According to the article on the Michigan wolf hunting bill, which state department supports the bill?

SUPPLIED PASSAGE:
____

Michigan bill a step toward allowing wolf hunts

Source: Associated Press

Michigan bill a step toward allowing wolf hunts

By JOHN FLESHER, AP Environmental Writer
Updated 7:09 pm, Thursday, December 13, 2012

LANSING, Mich. (AP) Michigan moved to the brink of establishing hunting seasons for the gray wolf Thursday, as the state Legislature prepared to enact a bill designating the once-imperiled species a game animal.

Four decades after the federal government outlawed killing wolves to prevent them from going extinct in the lower 48 states, the resilient predators have bounced back in the Upper Great Lakes and Northern Rockies. Their combined population exceeded 4,000 when dropped from the endangered species list in January.

Since then, hunting has begun in five states Minnesota, Wisconsin, Idaho, Montana and Wyoming and officials say more than 640 wolves have been trapped or shot. Environmentalists are fighting in court to restore federal protections in Wyoming, and the Humane Society of the United States has served notice of intent to do likewise in the Great Lakes region.

-snip-

The state House approved the measure Wednesday and returned it to the Senate, which had passed it earlier, for consideration of a technical amendment that awaited approval Thursday. Gov. Rick Snyder is expected to sign the bill, which is supported by the Department of Natural Resources.

____

PROVIDED DATA:
Calculated properties

| Compound | Space group | Theory | Result | lab value |
|---|---|---|---|---|
| Ba2BiFeS5 | Pnma | r2SCAN | formation energy -1.4 eV/atom | - |
| Gd2O3 | Ia-3 | r2SCAN+D3 | formation energy -3.8 eV/atom | formation enthalpy = -1819.6 kJ/mol, or -3.7718 eV/atom (298.15 K) |
| TlSe-type thallium monosulfide | - | PBE | computed Eg 0.7 eV | band gap = 0.9 eV |
| K2Mn(SO4)2·2H2O | P-1 | vdW-DF2 | m_spin(Mn) 4.22 μB | - |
DFT results

crystal; space group; expt.; theory; highest spin magnetic moment among all atomic sites [μ_B]
MgMnMo2N4; P-3m1, #164; -; DFT-HSE06; 3.764
CsCoCl3; P63/mmc; ordered moment 3.11 μB (for Co, extrapolated to 0 K, by neutron diffraction, on a single crystal); optB88-vdW; 2.464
Simulation summary

compound & symmetry & case & functional & theoretical electronic band gap [eV] \\
\hline
HgGa$_4$Sb$_4$Te(11$\bar{2}$0) slab & R3m, #160 & slab thickness = 6.5 Å & hybrid DFT (HSE06) & 0.75 \\
YWB4 & Pbam & (010) surface, 17.4 Å film & r²SCAN+D3(BJ) & 0.00 \\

____

SOLUTION TO THIS EXERCISE:
The Department of Natural Resources.